Two weeks earlier I was waiting to get my oil changed and struck up a conversation with a talkative lady, a school bus driver who was waiting with her son. I took her to be a conservative sort. Her son was a mammoth kid. He claimed to be only a high school freshman, but his size belied his age. He was flipping through the liner notes of a rap CD and looked up suddenly and asked his mom, "Can I have a pit bull, mom? I want a pit bull."

I wanted to ask what a big kid like him needed a tough, ugly dog for. Before I had the chance, his mother shot him down with a look that said, "You're not that kind of boy."

I didn't really understand until the night with the guns, dealers, and dogs.

By nightfall, I'm tired of seeing pit bulls. I'm looking for a labrador. Maybe a yorkie.

The van pulls up in front of the house where the local Animal Control officer is already wrangling dogs. Pit bull puppies are bouncing all over the yard. I count nine puppies and two big ugly adult dogs.

Emory the dogcatcher, when questioned, affirms what I've started to suspect.

"The pitbull is the status dog of the hood."

Status dog? Yep.

Again, flex-cuffs click onto the wrists of the 23 year-old kid on the front porch. He's got about a half-pound of dope bagged for individual sale, a mean-looking gun, about $1500 in cash, and no small amount of crack cocaine.
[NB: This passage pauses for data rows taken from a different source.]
Simulation summary

compound & space group & case & theory & result & lab value \\
\hline
C6F15P & R-3 & at 3 GPa & HSE06+D3 & V/N 11 A^3/atom & C6F15P (R-3) at ambient pressure: volume 12.85 Å³/atom (100 K, diffraction) \\
Mn3Sn2 & Pnma & -2.25% biaxial strain in the (001) plane, other dimensions held & PBEsol & near-Fermi-level density of states (DOS, window half-width ≈ 0.4 eV) 0.985 states/eV per atom; spin polarization ratio near the Fermi energy 4.25 %; maximum atom-resolved spin moment 2.205 Bohr magnetons; E$_{strained}$ − E$_{unstrained}$ 15.79 meV/atom; mean biaxial stress (tension positive) -7.466 GPa & unstrained Mn3Sn2 (Pnma): ordered moment 2.3 μB (powder, for Mn, neutron diffraction at low temperature) \\
titanium tin tantalum sulfide (TiSnTaS$_6$) & P3m1, no. 156 & -1% [11$\bar{2}$0] uniaxial strain & r2SCAN+D3(BJ) & lattice parameter along the a axis 3.479 angstrom; lattice constant c 17.60 angstrom; calculated density 4.892 g/cm³; average nearest-neighbour interatomic distance 2.475 angstrom; d$_{min}$(Ti–first shell) 2.428 angstrom; distance from titanium to the furthest atom in its first coordination sphere 2.442 angstrom & - \\
intermetallic CoNi$_4$Al$_5$ & P3m1, no. 156 & at 2 gigapascals & r2SCAN+rVV10 & near-Fermi-level density of states (DOS, window half-width ≈ 0.2 eV) 0.568 states/eV per atom; spin polarization ratio near the Fermi energy -26.38 %; maximum atom-resolved spin moment 1.542 Bohr magnetons & - \\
DFT results

With PBE+D3(BJ), we obtain for a neutral vacancy on the Al sublattice (next to 4 P) in Al2 As1 Ga1 P2 [#156] (supercell size: 24 atoms) (remark: doubtful: the moment doesn't fit the electron count, so bands are partly filled on this k-mesh) a net spin moment of the cell of 0.889 μB and a largest spin moment on one atom of 0.103 μB.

formula  symmetry  functional  remark  ionic part of the EO coefficient r22 [pm/V]
hexagonal Ge₃O₉RbTa  P6̄c2  r2SCAN meta-GGA  signs depend on the cell's orientation  -0.67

Computed values

[DFT (r2SCAN)] LaNiAuSi2 (I-4m2): PDOS(EF) of lanthanum 5d orbitals per eV per atom of La = 0.48, PDOS(EF) of lanthanum 4f orbitals per eV per atom of La = 0.082, PDOS(EF) of nickel 3d orbitals per eV per atom of Ni = 0.65, PDOS(EF) of gold 5d orbitals per eV per atom of Au = 0.11, PDOS(EF) of silicon 3p orbitals per eV per atom of Si = 0.27
[DFT (r2SCAN)] Ra2MgF6 (I4/mmm): calculated direct gap Eg,dir with spin-orbit coupling included = 7.29 eV
[r2SCAN+rVV10] NaCuZrTe3 (Pnma): conduction-band effective mass = 0.70 m_0
[r2SCAN+rVV10] BaHgSn2Br8 (P-1): calculated smallest valence-to-conduction band separation at the same k-point = 2.09 eV, calculated band gap including spin-orbit coupling = 1.99 eV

Computed values

At the CAM-B3LYP level, ordered KLiTe<sub>0.5</sub>Se<sub>0.5</sub> (Pmc2<sub>1</sub>) (remark: doubtful: it includes the strain energy of another functional's geometry) shows an energy of mixing from KLiTe and KLiSe in the Pnma structure of 15.56 meV/atom.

DFT results

| compound | space group | system | method | remark | result |
|---|---|---|---|---|---|
| ZrSiO4 | P2, monoclinic | - | GGA-PBE | doubtful | harmonic average of the effective mass of holes over crystal directions 2.905 m_0 |
| GeSiO4 | F222, orthorhombic | - | r2SCAN meta-GGA | doubtful | harmonic average of the effective mass of holes over crystal directions 2.422 m_0 |
| PtGeO3 | Cc, monoclinic | - | RPBE | - | harmonic average of the effective mass of holes over crystal directions 1.857 m_0 |
| In2Al2As3Sb | Pmm2, orthorhombic | - | GGA-PBEsol | doubtful | harmonic average of the effective mass of holes over crystal directions 0.090 m_0 |
| PbBr2 | Pnma, orthorhombic | two-dimensional (2D) nanosheet, 3 layers | r2SCAN+rVV10 | - | harmonic average of the effective mass of holes over crystal directions 1.187 m_0 |
| YScTaNbO8 | P2, monoclinic | - | r2SCAN+D3(BJ)-ATM | doubtful | harmonic average of the effective mass of holes over crystal directions 2.208 m_0 |
| TlInTe5 | I-4, tetragonal | - | LDA (VWN) | - | harmonic average of the effective mass of holes over crystal directions 0.196 m_0 |
| ZnSiN2 | R3m | - | GLLB-SC | - | harmonic average of the effective mass of holes over crystal directions 0.864 m_0 |
| Zn4Te3Se | P-43m, cubic | - | DFT-LDA | - | harmonic average of the effective mass of holes over crystal directions 0.171 m_0 |
| Ba2SrPbSn4O12 | I4/mmm, tetragonal | - | GGA-PBEsol | doubtful | harmonic average of the effective mass of holes over crystal directions 1.080 m_0 |
| La4AgAuCu2Se8 | P2 | - | PBEsol+D3(BJ) | - | harmonic average of the effective mass of holes over crystal directions 0.839 m_0 |
| SnSSe | P21/m, monoclinic | - | PBE+D3(BJ) | - | harmonic average of the effective mass of holes over crystal directions 0.494 m_0 |
| AlIn5WO12 | P1, triclinic | - | r2SCAN meta-GGA | doubtful | harmonic average of the effective mass of holes over crystal directions 3.105 m_0 |
| BiSbSe2Te | R-3m, rhombohedral | - | PBEsol+D3 | - | harmonic average of the effective mass of holes over crystal directions 0.126 m_0 |
| Sn4SeS7 | P3m1 | - | PBE+D3 | - | harmonic average of the effective mass of holes over crystal directions 0.749 m_0; VRH shear modulus G 20.97 GPa; isotropic Young's modulus in the Voigt–Reuss–Hill (VRH) scheme 51.88 GPa; C11 118.3 GPa; C12 30.02 GPa |
| InAl2GaO6 | Cm, monoclinic | - | GGA-PBE | - | harmonic average of the effective mass of holes over crystal directions 3.248 m_0 |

Within TASK, As1 Au2 Ba4 P1 (P2/m) (remark: doubtful) is found to have an orientationally averaged effective hole mass (harmonic average) of 1.094 mₑ.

Oh, yeah. There are also three babies in the house and no other adults.

A neighbor is offering to take care of the kids, but doesn't have enough car seats to carry them all away. As the man is dragged to his car he starts to yell back toward the group of assembled cops. For a moment, I think he's going to direct the cops on how to contact the kids' mother or grandmother. Or something.

"That one in that back, bossman!" He's yelling at Emory. "That's Smoke. He's the only one that doesn't have a license. I got licenses for the rest! Bossman!"
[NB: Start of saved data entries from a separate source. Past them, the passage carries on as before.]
First-principles data

Crystal	Space group	System	experiment	Theory	Remark	ε(0)
Mg2CdO3	P-3m1	-	-	r2SCAN meta-GGA	-	13.0
ordered Sc0.2Ga0.8N	I4/m	-	-	DFT (PBEsol)	-	251.3
Ga4AlP4As	Imm2	-1.6% (010) biaxial strain	-	r2SCAN meta-GGA	-	11.1
MgZnCd2Te4	Cm	-3% (010) biaxial strain	-	r2SCAN meta-GGA	-	9.6
CaTiO3	R-3	-	CaTiO3 (Pnma): static permittivity = 167.7 (298 K, at 1 kHz)	r2SCAN meta-GGA	-	18.1
Lu2O3	Pbcn	-	Lu2O3 (cubic, Ia-3): static permittivity = 12.5 (bulk value)	DFT (PBEsol)	-	18.6
KCaScF6	P-6	-	-	r2SCAN meta-GGA	-	11.9
RbNaPH	P3m1	-	-	DFT (PBEsol)	-	10.8
Ba3As2P4N8O6	P-1	+1.2% uniaxial strain parallel to [001]	-	DFT (PBEsol)	-	12.8
Li2GeSe3	Imm2	-	-	DFT (PBEsol)	doubtful	9.0
KInS	P21/m	+1% (001) biaxial strain	-	DFT (PBEsol)	doubtful	15.6
Rb2CdO2	I4/mmm	-	-	DFT (PBEsol)	-	7.2
Li2Al2S3Se	C2	-	-	DFT (PBEsol)	-	7.1
Mg4Al3GaAs4O4	P1	-	-	DFT (PBEsol)	doubtful	13.5
ordered Cs0.25K0.75H	I4/mmm	-	-	r²SCAN+D3(BJ)	-	10.2
Ac2SeSBr2	P-4m2	(001) in-plane biaxial strain of +1.5%, no out-of-plane cell relaxation	-	DFT (PBEsol)	-	14.4
CsNa2SbO4	I-42m	-	-	r2SCAN meta-GGA	-	6.4
KCuSe	Cmcm	-	-	r²SCAN+D3(BJ)-ATM	-	5.7
Na2LaO6I	R-3	+2% biaxial strain in the (11-20) plane	-	r2SCAN meta-GGA	-	18.6
MgHfF6	C2/m	-	-	r2SCAN meta-GGA	doubtful: the cell's symmetry or starting geometry may have kept it from a lower structure	5.2
MgTl2Cl4	C2/m	-	-	r2SCAN meta-GGA	-	14.0
CdGaAlSTe2Se	P1	-	-	DFT (PBEsol)	-	11.0
CdB2PbO6	R-3	+1.2% (10-10) biaxial strain	-	DFT (PBEsol)	-	12.3
NaLaBi2O6	R3	-	-	r2SCAN meta-GGA	-	26.6
AlRhF6	R-3	-1.5% uniaxial strain parallel to [1-100]	-	r2SCAN meta-GGA	-	5.0
Cs2HOCl	P21/m	in the Rb2HOCl lattice	-	DFT (PBEsol)	-	6.9
In2Al2P3As	R3m	-	-	r2SCAN meta-GGA	-	11.3
K2NaH2F	Cm	-	-	DFT (PBEsol)	-	21.3
In4Ga3AlP8	P-4m2	-	-	DFT (PBEsol)	doubtful	13.3
BeCd2Te3	Cc	-	-	DFT (PBEsol)	-	11.2
RbMgH2F	P4/mmm	+2.25% strain along [110], no Poisson relaxation	-	DFT (PBEsol)	-	8.9
K2CdTe2	Ibam	-	-	r2SCAN meta-GGA	-	8.7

Slowly, the naive observer (that's me) realizes the dealer cares more about his collection of fighting dogs and future fighting dogs than he does the three kids.

As the cops shove the kid on the car, a man comes running down the street, a look of concern on his face. My half-second of faith in humanity is shattered when the first words out of his mouth are, "What's going to happen to those dogs?"
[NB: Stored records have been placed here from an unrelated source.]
First-principles data

- Sc5Se8 (C2/m): DFT (r2SCAN) phonon-limited electrical resistivity at 300 K in the lowest-resistivity direction 60.84 micro-ohm cm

Formula & Symmetry & System & Functional & Remark & Calculated HOMO-LUMO gap [eV] \\
\hline
MgCd$_{3}$Zn$_{4}$O$_{8}$ & Cm & Cu$_{\mathrm{Zn}}$ (site 1 of 3), 25% Cu-doped & PBEsol & - & 0.000 \\
WMoO$_{6}$ & P4cc & vanadium on the W site, 1 of 4 replaced & optB88-vdW & doubtful: the moment doesn't fit the electron count, so bands are partly filled on this k-mesh & 0.000 \\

Calculated properties

[PBE+D3] GaAl3N4 (P3m1), (11-20) surface, 4.7 Å film (remark: doubtful: it includes the strain energy of another functional's geometry): surface energy σ = 2.46 J/m2
[DFT (PBEsol)] Ge3SSeTe (Cm), (010) surface, 4.0 Å film (remark: doubtful: it includes the strain energy of another functional's geometry): surface energy σ = 0.27 J/m2
[PBE+D4] BaSrF2Cl2 (Imma), (110) surface, 8.6 Å film (remark: doubtful: it includes the strain energy of another functional's geometry): surface energy σ = 0.48 J/m2
[PBE+D3(BJ)] corundum-type indium(III) oxide (0001) surface, 4.9-Å-thick slab: surface energy σ = 1.36 J/m2
[DFT (PBE)] ordered Hf0.5Ti0.5Si (010) surface (Pmc21), 15.4-Å-thick slab: surface energy σ = 2.36 J/m2
[DFT-LDA] TiGeSb (P4/nmm), (100) surface, 7.4 Å film (remark: doubtful: it includes the strain energy of another functional's geometry): surface energy σ = 1.58 J/m2
[DFT (PBE)] Sc5YN6 (100) surface (C2/m), 6.9-Å-thick slab: surface energy σ = 1.33 J/m2
[PBE+D2] ordered Mg0.6Zn0.4O (001) surface (Immm), 22.7-Å-thick slab (remark: doubtful: it includes the strain energy of another functional's geometry): surface energy σ = 1.90 J/m2
[r2SCAN meta-GGA] SnPb4Se5 (110) surface (I4/mmm), 6.1-Å-thick slab (remark: doubtful: it includes the strain energy of another functional's geometry): surface energy σ = 0.15 J/m2
[DFT (PBE)] tungsten (W) (Im-3m), (111) slab, 3.6-Å-thick slab (remark: doubtful: it includes the strain energy of another functional's geometry): surface energy σ = 3.54 J/m2 [experiment: W (Im-3m): mean surface energy 2.9 J/m² (crystal-vapor)]
[SevenNet-l3i5 (machine-learned potential)] Cu3Au-type AuAg3 (111) surface, 4.7-Å-thick slab: surface energy σ = 0.76 J/m2
[DFT (PBEsol)] zincblende gallium arsenide (110) surface, 18.3-Å-thick slab (remark: doubtful: it includes the strain energy of another functional's geometry): surface energy σ = 0.68 J/m2 [experiment: surface energy 0.76 J/m² (single crystal, (110) face, double cantilever beam)]
[DFT (PBEsol)] Cu5In3O4 (100) surface (P2), 9.0-Å-thick slab (remark: doubtful: it includes the strain energy of another functional's geometry): surface energy σ = 0.52 J/m2
[MACE-MPA-0 (machine-learned potential)] NbTiO4 (010) surface (Cmmm), 6.8-Å-thick slab: surface energy σ = 0.43 J/m2
[r2SCAN+D3(BJ)] rocksalt tantalum carbide (110) surface, 11.0-Å-thick slab: surface energy σ = 3.93 J/m2 [experiment: TaC (phase not stated): mean surface energy 1.29 J/m² (1373 K)]
[DFT (PBE)] InSc2N3 (010) surface (Immm), 9.2-Å-thick slab: surface energy σ = 0.94 J/m2
[CHGNet 0.3.0+D3(BJ) (machine-learned potential)] α-gallium(III) oxide (0001) surface (R-3c), 9.0-Å-thick slab: surface energy σ = 0.90 J/m2
[EAM (force field)] Cu (Fm-3m), (111) surface, 22.6 Å film: surface energy σ = 1.24 J/m2 [experiment: Cu (Fm-3m): mean surface energy 1.73 J/m² (at high temperature, zero creep)]
[rigid-ion Morse (force field)] tetragonal germania (001) surface, 4.3-Å-thick slab: surface energy σ = 2.82 J/m2
[CHGNet 0.3.0 (machine-learned potential)] NaSi2N3 (110) surface (Cmc21), 9.5-Å-thick slab: surface energy σ = 1.14 J/m2
[r2SCAN meta-GGA] ordered Ga0.2Al0.8Sb (100) surface (Imm2), 4.3-Å-thick slab: surface energy σ = 0.52 J/m2
[DFT (PBEsol)] Mo3W2Nb (010) surface (Amm2), 4.5-Å-thick slab (remark: doubtful: it includes the strain energy of another functional's geometry): surface energy σ = 3.22 J/m2
[PET-OMAD-S (machine-learned potential)] Ga2Pt2Y (100) surface (I4/mmm), 8.3-Å-thick slab: surface energy σ = 1.40 J/m2
[SevenNet-0 (machine-learned potential)] beta-mercury sulfide (110) surface (F-43m), 4.2-Å-thick slab: surface energy σ = 0.07 J/m2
Computed values

AuAg (R-3m), (11-20) surface, 8.6 Å film
functional: vdW-DF
calculated band gap: 0.0 eV

ordered Mg0.75Zn0.25O (Pm-3m, no. 221)
functional: DFT (PBE)
calculated band gap: 2.1 eV

3R-MoSSe (R3m)
functional: rev-vdW-DF2
calculated band gap: 0.6 eV
experiment: MoSSe (P3m1): optical gap = 1.78 eV (film, 1 layer, 0 K, photoluminescence of the neutral exciton)

iron nickel boride (FeNiB2) (P2_1/m, no. 11), (0 1 0) face, 6.0-Å-thick slab
functional: rev-vdW-DF2
remark: doubtful
calculated band gap: 0.0 eV

AgPtGa8 (C222)
functional: r2SCAN meta-GGA
remark: doubtful
calculated band gap: 0.0 eV

BiSbI6 (R3), sheet, 3 layers
functional: PBE+D3
calculated band gap: 2.2 eV

S (sulfur) (P3_121, no. 152)
functional: DFT-LDA
calculated band gap: 1.3 eV
experiment: S (Fddd): band gap = 2.5 eV

stishovite (silica) (P4_2/mnm, no. 136), (1 0 0) face, 12.7-Å-thick slab
functional: HSE06@PBE
calculated band gap: 6.5 eV
experiment: bulk SiO2 (P42/mnm): optical gap = 8.75 eV (single crystal, 290 K, optical absorption threshold)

CdZnTe2(100) (P-4m2) [zincblende (110)] covered by NaMgF3(001) (Pnma) by r2SCAN+rVV10 with HSE06 band edges → valence band lineup (NaMgF3 measured from CdZnTe2) -5.19 eV, conduction band lineup (NaMgF3 measured from CdZnTe2) 2.89 eV
amorphous Ta0.8Sc0.2O2.3 on 4H-SiC by r²SCAN (remark: a learned potential made the glass) → insulator mass density ρ 6.470 g/cm^3, ε_inf (insulator) 3.894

DFT results

| crystal | symmetry | case | method | result |
|---|---|---|---|---|
| La$_{2}$RbTlO$_{4}$ | P$\bar{6}$m2 | on the lattice of CsRbLa2O4 | evGW@r²SCAN | computed minimum direct energy gap 3.649 eV |
| BiLi$_{7}$O$_{6}$ | R3 | on the lattice of Li7NbO6 | mBJ | computed band gap 4.0 eV |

Calculated properties

With r²SCAN+rVV10, we obtain for GaEt3 adsorbed on bare Pt(111) (coverage 0.94 per nm², intact) (remark: at best metastable, as a reacted form is lower in r2SCAN+rVV10) a shortest adsorbate–surface Ga–Pt distance of 2.69 angstrom, a largest Δd(Ga-C) on adsorption of 0.030 angstrom and a largest Δd(C-H) on adsorption of 0.020 angstrom.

Q: What does HSE06 give for CsLi3Cd2Se4 (P-3m1)?
A: The calculated minimum direct band gap is 2.14 eV.

Q: What does r2SCAN+U give for monoclinic Mn2CoF6 (P2/m)?
A: The E_f is -2.72 eV/atom.

Task: estimate the PBE result for hexagonal Pt2Sr (P6/mmm).
Answer: bulk elastic modulus 83 GPa

Q: What does r²SCAN give for hexagonal Fe8Nb4Ca (P6/mmm)?
A: The atomic volume is 14.8 Å³ per atom.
Computed values

- Li1 Ru2 Sc4 (R-3m): PET-OMat-S (machine-learned potential) (remark: without LO-TO splitting) highest-frequency Γ mode without LO–TO splitting 392 cm^-1
- Mo3 Se3 Te5 V1 (P3m1), at p = 3 GPa: r2SCAN+rVV10 magnetic moment 0.08 Bohr magnetons per atom
- Cu1 Zn1 (Pmmn): HSE06 hybrid DFT (remark: doubtful: it relaxed to a cell whose proportions differ from the given one's by over 8%) ΔHf -0.08 eV/atom [experiment: Cu1 Zn1 (Pm-3m): formation enthalpy = -23.9 kJ/mol]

A few hours later, I'm at home in an autumn sweater. I can still feel the tightness of the anxiety girdle around my chest. My little 13-pound mutt is growling at a red, plastic bone. Later she'll run around the room, her rear-end dragging on the carpet in an adorable game of Chase-Me-I'm-Bored. For a half-second, I imagine her getting mauled by a pit bull that's confused by an upbringing of pain, fighting, and blood.

I conceal my shudder and rub her belly as she rolls over. Then I rub my wife's pregnant stomach.

I find myself feeling immensely fortunate that I live a life that is not defined by a status dog, but rather by how I rub bellies.

And as fortunate as I feel, I can't help but recognize my latent anger. It's making me imagine the pit bulls turning on their owners and doing all of us a tremendous societal favor.

I embrace the anger and don't feel an ounce of guilt as I go to bed with my wife, future baby, and dog of mercifully little status.